R and Rstudio Docker vs Binder - r

My problem is that I can't use R-studio at my work place as the IT does not support it . I want to use R and R-studio that installed on my personnel laptop on my company laptop ( using a modern browser which is behind firewall ) . Some of the options I am thinking of two two things
should I need to build a docker for R and R-studio (I see base images are already available) , I am mostly interested in basic R , Dplyr (haven ,xporter, and Reticulate ) packages .
Should I have to use a binder . I am not technical person and my programming skills are very limited can any one suggest me way .
What exactly are the difference between using Docker option vs Binder ?
I know I can use R-Studio online and get my work done but with the new paid account I am running out of project hours and very slow sometimes . Thanks in advance

Here are some examples beyond the modern RStudio MyBinder example:
https://github.com/fomightez/pythonista_skewedf
https://github.com/fomightez/r_phylogenetics_worshop
https://github.com/fomightez/chapter7/tree/master/binder
The modern RStudio MyBinder example has been set as a template on GitHub so you can use
The first one is for a special use of a package not on conda. And I started that one from square one.
The other two were converted from content by others to aid in making them Binder-ready.
You essentially list everything you need from conda in the environment.yml along with the appropriate channels. If you need special stuff not on conda, you need the other configuration files included there.
Getting everything working can take some iterations on adding things, letting the image get built, and testing your libraries are available. Although you seem to think your situation is not overly complex.
The binder launch badges you see are just images where you modify the URL to point the MyBinder federation site at your repository.

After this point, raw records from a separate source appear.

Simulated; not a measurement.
{"formula": "Li2ZnMnCl6", "space_group": "R3", "property": "magnetic ground state among collinear orders", "method": {"name": "r²SCAN+U (U = 1.7 eV on Mn)", "program": "dft", "known_error": "On oxides and halides with a U in our tests, it told rightly whether a magnet has a net moment or is an antiferromagnet in 158 of 184, missed measured ordered moments by 0.3 μB on average, and gave an order to 10 of 11 that really have none. Its competing phases and elements may have used any of our builds. Put on one zero, their energies agreed within 0.13 meV per atom in nine of ten, but about one magnetic run in fifty ended in another state."}, "notes": ["The moments are spins alone, and a site's is that within a sphere whose radius is about 0.4 of its atom's shortest bond.", "In our tests on five chlorides and bromides, the gap in r²SCAN with a U was up to 1.5 eV too narrow."], "caution": "Some of these results are doubtful; see the notes after them.", "structure": {"cell": {"a": 6.301, "c": 17.266}, "sites": [["Li", "3a", 0, 0, 0], ["Li", "3a", 0, 0, 0.4989], ["Zn", "3a", 0, 0, 0.1946], ["Mn", "3a", 0, 0, 0.694], ["Cl", "9b", 0.021, 0.3421, 0.2643], ["Cl", "9b", 0.0257, 0.671, 0.7667]], "relaxed_in": "r²SCAN+U (U = 1.7 eV on Mn)", "starting_structure": "a calculated one from the Alexandria database"}, "values": {"magnetic_order": "antiferromagnetic", "kind_of_order_is_decided_in_this_method": true, "net_moment_μB_per_formula_unit": 0.0, "site_moments_μB": {"Mn": [4.48, -4.48]}, "list_of_orders": [{"order": "the ground state's order (spins opposed in none of the Mn–Mn pairs at 6.30 Å and all at 6.81 Å)", "energy_meV_per_magnetic_atom": -1.2}, {"order": "spins opposed in 2/3 of the Mn–Mn pairs at 6.30 Å and 2/3 at 6.81 Å", "energy_meV_per_magnetic_atom": -1.2}, {"order": "spins opposed in 2/3 of the Mn–Mn pairs at 6.30 Å and 1/3 at 6.81 Å", "energy_meV_per_magnetic_atom": -0.8}, {"order": "parallel spins", "energy_meV_per_magnetic_atom": 0}]}, "ground_state": {"method": "r²SCAN+U", "program": "dft", "energy_above_hull_meV_per_atom": 39}, "notes_on_the_results": {"notes": ["By their coarse meshes of k-points, the list's energies can be several meV off.", "Spins are parallel out to 6.30 Å, and opposed in all of the Mn–Mn pairs at 6.81 Å and in all at 9.28 Å. The spins form alternating (001) layers, 5.8 Å apart. With its spins parallel, the net moment is 5.00 μB per formula unit, which counts the spin outside the spheres too.", "This is the lowest state found from four collinear starts. The list's distances and energies, per Mn, are from rougher runs with fewer k-points, on the structure relaxed from parallel spins. With the full k-points, and relaxed only where that promised a gain, this state lies 1.2 meV per Mn below parallel spins. Relaxing this order promised next to no gain, so its structure is the one to which the parallel start relaxed."]}}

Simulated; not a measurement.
{"formula": "Y3Mg2Ag", "space_group": "P4/mmm", "property": "plasma frequency and Fermi velocity", "method": {"name": "r²SCAN", "program": "The DFT code and BoltzTraP2 26.3.1", "known_error": "In our tests on 28 metals, its plasma frequencies missed the measured ones by 13% in the median and were mostly too high, most of all in the magnets Fe and FeSn, at 1.7 and 2.6 times the measured."}, "notes": ["BoltzTraP2 interpolated the bands from 2052 irreducible k-points. The sums over the Fermi surface are at 300 K, without spin–orbit coupling. The plasma frequency is Drude's, unscreened. All electrons are taken to have one mean free path λ, which isn't calculated. Correlations that make electrons heavier are left out.", "These are the figures of the magnetic order that is given, and can change much with that order."], "caution": "The crystal's structure or ground state is in some doubt; see the notes after the results.", "structure": {"cell": {"a": 3.723, "c": 11.396}, "sites": [["Y", "1a", 0, 0, 0], ["Y", "2g", 0, 0, 0.3464], ["Mg", "2h", 0.5, 0.5, 0.1694], ["Ag", "1d", 0.5, 0.5, 0.5]], "relaxed_in": "r²SCAN", "starting_structure": "a calculated one from the Alexandria database"}, "values": {"plasma_frequency_eV": 3.45, "rms_fermi_velocity_1e5_m_per_s": 3.92, "resistivity_times_mean_free_path_1e-16_ohm_m2": 16.9, "lowest_plasma_frequency_eV": 3.31, "highest_plasma_frequency_eV": 3.52, "resistivity_times_mean_free_path_along_best_axis_1e-16_ohm_m2": 16.3, "resistivity_times_mean_free_path_along_worst_axis_1e-16_ohm_m2": 18.1, "spin_polarisation_of_current_percent": -7}, "ground_state": {"method": "r²SCAN", "program": "dft", "energy_above_hull_meV_per_atom": 6, "magnetic_order": "ferromagnetic", "kind_of_order_is_decided_in_this_method": false}, "notes_on_the_results": {"notes": ["The plasma frequency is 3.52 eV in the ab plane and 3.31 along c, with a root mean square of 3.45.", "The resistivity times λ is 16.3 × 10⁻¹⁶ Ω m² in the ab plane and 18.1 along c, with a harmonic mean of 16.9.", "The mean plasma frequency is 2.35 eV for the majority spin and 2.52 eV for the minority spin, which add in squares. In these sums the two spins have 0.37 and 0.41 states per eV and atom, with root-mean-square velocities of 3.88 and 3.95 × 10⁵ m/s. With one relaxation time, the current's spin polarisation is 7%, in favour of the minority spin.", "The remaining notes are on the crystal's structure and ground state.", "The magnetic order is undecided, since a rougher run with opposed spins, which are slight within the atomic spheres, ended near or below parallel spins and wasn't followed up. DFT often gives a metal weak moments that the real one lacks, so this one's may not be real."]}, "run_times": {"this_property": ["r²SCAN single point with band energies, 10 runs (6 atoms, 588 k-points, spin-polarised): from 11 s (bands at 60 k-points) to 24 s (bands at 1,026 k-points) on 16 vCPUs (AMD EPYC), summing to 2.7 min.", "BoltzTraP2, band interpolation and Boltzmann transport, 5 runs (6 atoms, 12 bands): from 7 s (60 irreducible k-points) to 35 s (2,052 irreducible k-points) on 4 vCPUs (AMD EPYC), summing to 66 s.", "Together these used 47 vCPU-minutes."]}}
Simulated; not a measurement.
{"formula": "Mg13Fe", "space_group": "C2/m", "property": "Bader charges", "method": {"name": "r²SCAN, with Bader's analysis of the density", "program": "our DFT code", "known_error": "In our tests on over 100 crystals, our DFT code's and VASP's mean charges of an element differed by 0.01 e in the median, and by about 0.3 e at most, in perchlorates, where our DFT code's match a calculation with all the electrons."}, "notes": ["Sites are numbered by element in the order of the structure's list, and are given only where an element's atoms differ by 0.05 e or more.", "A Bader charge is not an oxidation state: in a salt it's usually smaller, and in an alloy it also counts how the atoms share the space.", "Our own script averages the atoms' charges, and gives any maximum of the density on a bond between two like atoms of a non-metal or metalloid to those atoms.", "Electrons between the atoms, as in an electride, count as an atom's unless the density has a maximum there.", "The remaining notes are on the crystal's structure and ground state.", "r²SCAN puts the magnetic metals Cr, Fe and Co too low in energy beside many of their compounds, so one that has been made can seem unstable, most of all where that element is among its competing phases.", "A non-collinear magnetic order, of which none was calculated, may be lower.", "r²SCAN can give a metal moments that are too large, or that the real one lacks, and can choose the wrong order."], "caution": "The crystal's structure or ground state is in some doubt; see the notes after the results.", "values": {"mean_charges_e": {"Mg": 0.66, "Fe": -7.31}, "charges_of_unlike_sites_e": {"Mg1": 1.17, "Mg2": 0.94, "Mg3": -1.03, "Mg4": 0.97, "Mg5": 0.92}, "mean_basin_volumes_Å3": {"Mg": 16.1, "Fe": 82.0}, "electrons_outside_the_atoms_per_formula_unit": 1.26}, "structure": {"cell": {"a": 12.547, "b": 8.764, "c": 5.638, "beta": 101.66}, "sites": [["Mg", "2a", 0, 0, 0], ["Mg", "4i", 0.216, 0, 0.3691], ["Mg", "4i", 0.3888, 0, 0.0903], ["Mg", "8j", 0.0777, 0.2915, 0.3152], ["Mg", "8j", 0.1718, 0.1715, 0.809], ["Fe", "2c", 0, 0, 0.5]], "relaxed_in": "r²SCAN", "starting_structure": "a guess, made by putting other elements into another crystal's structure, and relaxing or resizing it with learned potentials"}, "ground_state": {"method": "r²SCAN", "program": "our DFT code", "energy_above_hull_meV_per_atom": 72, "magnetic_order": "antiferromagnetic"}, "notes_on_the_results": {"notes": ["The density has maxima away from the nuclei, whose 1.26 electrons per formula unit belong to no atom.", "The basins leave out 4% of the cell, where the density is under 0.001 electrons per bohr³ or belongs to no atom.", "The remaining notes are on the crystal's structure and ground state.", "In its magnetic order, a distortion strains the crystal by up to 0.9% and shifts atoms by up to 0.03 Å, which is averaged out in the structure that is given."]}, "run_times": {"this_property": ["Our DFT code, r²SCAN single point with Bader charges (28 atoms, 162 k-points, spin-polarised): 33 min on 32 vCPUs (Intel Xeon)."]}}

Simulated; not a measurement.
{"formula": "Zr6C5", "space_group": "C2/c", "property": "plasma frequency and Fermi velocity", "method": {"name": "r²SCAN", "program": "The DFT code and BoltzTraP2 26.3.1", "known_error": "In our tests on 28 metals, its plasma frequencies missed the measured ones by 13% in the median and were mostly too high, most of all in the magnets Fe and FeSn, at 1.7 and 2.6 times the measured."}, "notes": ["BoltzTraP2 interpolated the bands from 475 irreducible k-points. The sums over the Fermi surface are at 300 K, without spin–orbit coupling. The plasma frequency is Drude's, unscreened. All electrons are taken to have one mean free path λ, which isn't calculated. Correlations that make electrons heavier are left out."], "structure": {"cell": {"a": 5.778, "b": 10.017, "c": 11.072, "beta": 100.09}, "sites": [["Zr", "8f", 0.1092, 0.0838, 0.123], ["Zr", "8f", 0.1303, 0.4092, 0.1187], ["Zr", "8f", 0.1319, 0.2417, 0.6232], ["C", "4c", 0.25, 0.25, 0], ["C", "4e", 0, 0.2501, 0.25], ["C", "4e", 0, 0.9168, 0.25], ["C", "8f", 0.2474, 0.0841, 0.5001]], "relaxed_in": "r²SCAN", "starting_structure": "a calculated one from the Open Quantum Materials Database"}, "values": {"plasma_frequency_eV": 3.18, "rms_fermi_velocity_1e5_m_per_s": 4.65, "resistivity_times_mean_free_path_1e-16_ohm_m2": 23.4, "lowest_plasma_frequency_eV": 2.69, "highest_plasma_frequency_eV": 3.5, "resistivity_times_mean_free_path_along_best_axis_1e-16_ohm_m2": 19.7, "resistivity_times_mean_free_path_along_worst_axis_1e-16_ohm_m2": 32.2}, "ground_state": {"method": "r²SCAN", "program": "dft", "energy_above_hull_meV_per_atom": 0, "magnetic_order": "none"}, "notes_on_the_results": {"notes": ["The plasma frequency is 3.50 eV at 2° from a, 3.30 along b and 2.69 at 2° from the normal to the ab plane, with a root mean square of 3.18. On their own k-mesh, these sums have 0.26 states per eV and atom at the Fermi level.", "The resistivity times λ is 19.7 × 10⁻¹⁶ Ω m² along a, 21.6 along b and 32.2 normal to the ab plane, with a harmonic mean of 23.4."]}, "run_times": {"this_property": ["r²SCAN single point with band energies, 5 runs (22 atoms, 144 k-points): from 24 s (bands at 78 k-points) to 43 s (bands at 475 k-points) on 16 vCPUs (AMD EPYC), summing to 3.0 min.", "BoltzTraP2, band interpolation and Boltzmann transport, 3 runs (22 atoms, 6 bands): from 3 s (202 irreducible k-points) to 5 s (475 irreducible k-points) on 4 vCPUs (AMD EPYC), summing to 12 s.", "Together these used 48 vCPU-minutes."]}}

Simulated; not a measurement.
{"title": "Selective deposition: binding and first reactions of BuPO₃H₂ [butylphosphonic acid] on bare Co(0001)", "notation": "A star marks what is bound to the surface.", "series": [{"series": "Selective deposition: BuPO₃H₂ [butylphosphonic acid] on each surface", "what_changes": "the surface"}, {"series": "Selective deposition: each inhibitor on bare Co(0001)", "what_changes": "the inhibitor"}], "method": {"slab": "The slab was cut from the bulk crystal, with 4 atomic layers. The lowest 2 are held at the bulk's places. Its pattern was then repeated in a wider cell. For this record DFT relaxed all but the 56 held atoms of the slab's 112 (Co₁₁₂), in a periodic cell of 13.03 by 13.03 Å at 120° (1.47 nm²) that is 27.5 Å high.", "dft": "Plane-wave PAW DFT, with a cutoff of 540 eV (around which the plane waves fade out), a 3×3 mesh of k-points shifted from Γ by 0.5 and 0.5 of a step, Gaussian smearing of 0.2 eV and a dipole correction. Each gas is one molecule in a box, at the same cutoff. Structures were converged on r²SCAN+rVV10's own forces, to 0.03 eV/Å unless a doubt says otherwise, by our optimiser, in which a learned potential only chooses the next point. Each energy is then a single point with a search for lower electronic states, magnetic ones included. That search keeps the slab's magnetic order.", "search_for_poses": "Poses of the whole molecule were proposed by the learned potential PET-MAD-S 1.6.0, the learned potential PET-OMat-S 1.0.0 and another learned potential, from 320 starts and by brief heating. DFT relaxed 6 of the lowest. The bound state is the lowest that stayed whole, of those and of the reactions' own starts, and a lower one may exist.", "search_for_reactions": "The sorts of reaction were chosen by rule, from the molecule's groups and the face's sites. Each was searched with the potential PET-MAD (PET-MAD-S 1.6, learned from r²SCAN without spin), with D3(BJ) added, from many docked starts at a few sites of each kind and from the lowest poses, by climbing from half-made bonds and by driving them. DFT followed the likeliest paths of the likeliest sorts, going by their tops and by how firmly their products are held. A product is its own path's, and a lower one may lie at another site. A saddle has a negative curvature in DFT, and was followed down on both sides. No barrier was searched for between the gas, the bound state and a path's own start. A lower path, or another reaction altogether, may exist.", "warnings": "The optimiser's points go through the program's interface for dynamics, which can warn of a trajectory's energy whenever the search jumps to an unrelated structure. A real change of electronic state at a given structure shows against its single point, and is then listed as a doubt.", "states": "All of these are r²SCAN+rVV10's, unless a key names another method. An atom's number is its place in the cell, and a bonded neighbour is any atom within about 1.3 times the sum of the covalent radii, which at a saddle can be a mere contact. Energies count from the surface before the step, with any arriving gas far away. An imaginary wavenumber is from DFT's curvature along a direction that the optimiser's model gave, so its size is a lower limit. Atoms' moments are Hirshfeld's. Where a molecule has no bound empty level, its LUMO is a state of its box. A d band's centre is taken from 10 eV below the Fermi level to 5 eV above. The dipole is the whole cell's, and is positive where its positive end is on top. Lists of vibrations hold the other atoms still, and so can give a smaller imaginary one. Positions are those of the molecule and the atoms that hold it, with the vacuum along +z."}, "known_errors": ["This method's transition states missed our check against measurements: r²SCAN+rVV10 put 18 of 19, mostly of small molecules on silicon and metals, lower against the gas than experiments do, and was off by 0.38 eV on average (76% of their mean size, or 3.7 decades in a rate at 250 °C), and rev-vdW-DF2 by 0.30 eV (59%). A second check judged r²SCAN+rVV10's mean errors by pass marks that we fixed beforehand. Its measurements are mostly of small molecules, and its desorptions mostly of weakly bound ones, near 200 K. The 55 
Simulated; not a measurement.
{"material": "amorphous Al₀.₆Si₀.₄N₁.₁₃ on Si", "family": "amorphous insulators on silicon, germanium and other cubic channels", "design": {"channel": "Si", "host": "Al", "guest": "Si", "share": 0.4, "nitrogen": 1}, "what": "one periodic stack of amorphous Al₀.₆Si₀.₄N₁.₁₃ and Si(001), with two interfaces", "formula": "Al46N98Si119", "method": "A stack is periodic, with two abrupt interfaces on Si(001), and has no native oxide, interlayer, hydrogen or fixed charge. The insulator has just enough extra anions to take the electrons of the faces' cut bonds. The insulator was melted and quenched between the faces by the learned potential PET-MAD, with every mass set to 25 u, under restraints that keep the channel whole, its back bonds free of anions, the anions apart and the film unpolarised. Then r²SCAN relaxed it for up to about eight steps at one k-point, with the channel's inner planes held, and lined up the two sides by the potentials at their atoms. The insulator's edges are medians over 6 cells of the glass alone, which PET-MAD quenched and r²SCAN relaxed. They are from PBE0 with 1/ε∞ of exact exchange, in one snapshot of PET-MAD's zero-point and 300 K vibrations. The channel's edges are HSE06's at r²SCAN's lattice, with the valence edge raised as spin–orbit coupling raises r²SCAN's. The code is our DFT code, but for the channel's lattice and spin–orbit shift and the glass's ε∞, which are VASP's.", "check_against_measurements": {"summary": "This method failed its check, against internal photoemission from one group on 12 channels and photoemission from seven groups on silicon. Between channels, a change in the insulator's conduction edge over the channel's valence edge was 0.68 eV off (root mean square), where 0.5 was allowed and predicting no change gives 0.70. A change of insulator was 0.69 eV off for electrons, against 0.64, and 0.87 for holes, against 0.92. Without silica, both were about twice as far off as predicting no change. Against internal photoemission, the conduction edges of insulators other than silica lay 0.5 eV too low on silicon, on average, and 0.5 eV too high on germanium. Barriers for holes were 0.7 eV too high on average, and Al₂O₃'s and HfO₂'s on silicon 0.9 to 2.3 eV too high. Nine of the alloy channels weren't compared, SiGe among them. The channel's gap, which the barrier for electrons subtracts, is unchecked, as are the density, the permittivity and the bonds.", "properties": {}}, "caveats": ["The potential feels no long-range field, and it sets where the ions near the interface end up, and so the interface's dipole. Melting eight pairs again in r²SCAN moved their mean barriers by up to 0.7 eV, and the standard errors leave that out.", "A stack has a gap if r²SCAN gives it over 0.3 eV at its one k-point. The others are averaged in, and the mean is unsound if they are the majority.", "By our own rule, a cell is partly crystallised if its cations' strongest Bragg peak is over half a perfect crystal's. Glassy ones have 0.15 to 0.4 of it, and some lie between.", "The hybrid's gaps of these glasses can miss those of real films by about 2 eV either way. Silica's is 9.9 eV against a measured 8.9 (Afanas'ev and Stesmans, 2000)."], "why_null": "On silicon, melts by this potential put the conduction edges of Al₂O₃, AlN and ZrO₂ 0.9 to 1.7 eV below those from internal photoemission, so such melts' barriers are left null where the cations are mostly Al or mostly Zr.", "against_photoemission": "This very pair wasn't compared. In the check's AlN on Si, the insulator's conduction edge over the channel's valence edge is 1.70 eV below one group's measured value, and the barrier for holes is 0.53 eV below what follows from that group's gap of the insulator. This design may miss by another amount.", "this_stack": {"electron_barrier_ev": null, "hole_barrier_ev": null, "r2scan_gap_at_one_k_point_ev": 0.058}, "mean_of_all_stacks": {"electron_barrier_ev": null, "hole_barrier_ev": null, "percent_with_a_gap": 30.0}, "partly_crystallised": false, "strongest_bragg_peak_of_the_cations": 0.178, "mean_atom_of_the_channel_faces": {"bonds_to_insulator_anions": 1.938, "bonds_to_insulator_cations": 0.5, "bonds_along_the_face": 0.0, "share_with_under_four_bonds": 0.0}, "largest_force_left_ev_angstrom": 0.079, "quench_ps": 13.8, "structure_from_learned_potential": {"lattice_angstrom": [[10.88, 0.0, 0.0], [0.0, 10.88, 0.0], [0.0, 0.0, 33.844]], "sites_fractional": [["Si", 0.9943, 0.9825, 0.4021], ["Si", 0.281, 0.2579, 0.4073], ["Si", 0.9798, 0.48, 0.4026], ["Si", 0.2764, 0.787, 0.4055], ["Si", 0.4947, 0.995, 0.4003], ["Si", 0.7549, 0.271, 0.4079], ["Si", 0.4901, 0.4806, 0.3974], ["Si", 0.7942, 0.7705, 0.4045], ["Si", 0.1297, 0.3652, 0.3667], ["Si", 0.3815, 0.1297, 0.3601], ["Si", 0.1328, 0.8793, 0.3606], ["Si", 0.3774, 0.6342, 0.3637], ["Si", 0.6287, 0.37, 0.3595], ["Si", 0.8691, 0.1237, 0.3661], ["Si", 0.6408, 0.8768, 0.3642], ["Si", 0.881, 0.6233, 0.3589], ["Si", 0.9992, 0.2476, 0.3245], ["Si", 0.2551, 0.0047, 0.321], ["Si", 0.0056, 0.752, 0.3211], ["Si", 0.2488, 0.5015, 0.3247], ["Si", 0.5023, 0.2512, 0.3198], ["Si", 0.7513, 0.0044, 0.322], ["Si", 0.5075, 0.7535, 0.3232], ["Si", 0.7511, 0.5008, 0.3208], ["Si", 0.125, 0.125, 0.2813], ["Si", 0.375, 0.375, 0.2813], ["Si", 0.125, 0.625, 0.2813], ["Si", 0.375, 0.875, 0.2813], ["Si", 0.625, 0.125, 0.2813], ["Si", 0.875, 0.375, 0.2813], ["Si", 0.625, 0.625, 0.2813], ["Si", 0.875, 0.875, 0.2813], ["Si", 0.0, 0.0, 0.2411], ["Si", 0.25, 0.25, 0.2411], ["Si", 0.0, 0.5, 0.2411], ["Si", 0.25, 0.75, 0.2411], ["Si", 0.5, 0.0, 0.2411], ["Si", 0.75, 0.25, 0.2411], ["Si", 0.5, 0.5, 0.2411], ["Si", 0.75, 0.75, 0.2411], ["Si", 0.125, 0.375, 0.2009], ["Si", 0.375, 0.125, 0.2009], ["Si", 0.125, 0.875, 0.2009], ["Si", 0.375, 0.625, 0.2009], ["Si", 0.625, 0.375, 0.2009], ["Si", 0.875, 0.125, 0.2009], ["Si", 0.625, 0.875, 0.2009], ["Si", 0.875, 0.625, 0.2009], ["Si", 0.0, 0.25, 0.1607], ["Si", 0.25, 0.0, 0.1607], ["Si", 0.0, 0.75, 0.1607], ["Si", 0.25, 0.5, 0.1607], ["Si", 0.5, 0.25, 0.1607], ["Si", 0.75, 0.0, 0.1607], ["Si", 0.5, 0.75, 0.1607], ["Si", 0.75, 0.5, 0.1607], ["Si", 0.125, 0.125, 0.1205], ["Si", 0.375, 0.375, 0.1205], ["Si", 0.125, 0.625, 0.1205], ["Si", 0.375, 0.875, 0.1205], ["Si", 0.625, 0.125, 0.1205], ["Si", 0.875, 0.375, 0.1205], ["Si", 0.625, 0.625, 0.1205], ["Si", 0.875, 0.875, 0.1205], ["Si", 0.0053, 0.9925, 0.0803], ["Si", 0.2512, 0.2505, 0.0788], ["Si", 0.0008, 0.5, 0.0793], ["Si", 0.2514, 0.7557, 0.0786], ["Si", 0.4959, 0.9989, 0.0804], ["Si", 0.7508, 0.2518, 0.0791], ["Si", 0.5019, 0.4963, 0.0811], ["Si", 0.7478, 0.7555, 0.0781], ["Si", 0.1271, 0.3769, 0.038], ["Si", 0.3749, 0.1204, 0.0385], ["Si", 0.1342, 0.8854, 0.0348], ["Si", 0.3788, 0.6213, 0.0424], ["Si", 0.6292, 0.385, 0.0379], ["Si", 0.8733, 0.111, 0.0423], ["Si", 0.6143, 0.8798, 0.0376], ["Si", 0.8797, 0.6305, 0.0393], ["Si", 0.0114, 0.2239, 0.0042], ["Si", 0.2343, 0.0369, 0.9883], ["Si", 0.0269, 0.733, 0.9983], ["Si", 0.2452,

Look at the URL and you should see the pattern where you put studio at the end of the URL pointing at your repo. The form at MyBinder.org site can help with this; however, most often it is easier to just adapt a working launch badge's code copied from elsewhere. The form isn't set up at this time for making the URLs for launching to RStudio.
Download anything useful your create in a running session. The sessions timeout after 10 minutes, although RStudio usually keeps them active.
Lack of Persistence and limited memory, storage, & power can be drawbacks. The inherent reproducibility and portability are advantages.
MyBinder.org doesn't work with private repos. If you have code you don't want to share, you can upload it to the temporary session, using the repo for specifying the environment. You could host a private binderhub that does allow the use of private git repositories; however, that is probably overkill for your use case and exceed your ability level at this time.
GitHub isn't the only place to host repositories that can be pointed at the MyBinder system. If you go to the MyBinder.org page and click where it says 'GitHub' on the left side of the top line of the form, you can see a list of the sources at which you can host a repository and point the system to build an image and launch a container with that specified image.
Building the image from a source repository takes some minutes the first time. Once the image is built though on the service, launch is typically less than 30 seconds. Each time you make a change on the source repo, a build is necessary. Some changes don't cause the new build to be as long as the initial one as some optimizing is done to only build what is necessary after a change. Keep in mind there are several members of the federation around the workd and if traffic on the internet gets sent to where the built image isn't yet available, it will be built from scratch again first.
The Holepunch project is out there to offer some help for users working in the R ecosystem; however, with the R-Conda system that is now integrated into MyBinder it is pretty much as easy to do it the way I described. Last I knew, the Holepunch route makes a Dockerfile that isn't as easy to troubleshoot as using the current the R-Conda system route. Dockerfiles are essentially a last ditch configuration file that MyBinder can handle. The reason being the other configuration files are much easier and don't require knowing Dockerfile syntax. MyBinder aims to offer the ability to take advantage of Docker offering containers with a specified environment without users needing to know anything about Docker.
There is a Binder Help category for posting to get help at the Jupyter Discourse Forum. Some other examples of posts already there may help you troubleshoot.
Notice of a common pitfall
Most of the the configuration files for making a repository Binder-ready are simply text and can be edited right in the GitHub browser interface, without need to git or even cloning the repo locally.
Last I knew, there are two exceptions to this. The postBuild and start configuration files have settings that allow them to be run as scripts and these get altered in a way they no longer work if you edit them via the GitHub browser interface. (This was my experience when last I tried. Your mileage may vary or things may have changed now.) To edit those, you have to have git available on a system you have and pull one from some other source. Then edit that on your machine that has git working & add it your repo and push it back up from your local computer.
(If this is a problem, you can post in the Jupyter Discourse Forum Binder help category and you and I could coordinate where I fork and edit those files in your repo to your specifications and then make a pull request to update your source of the fork with those changes.)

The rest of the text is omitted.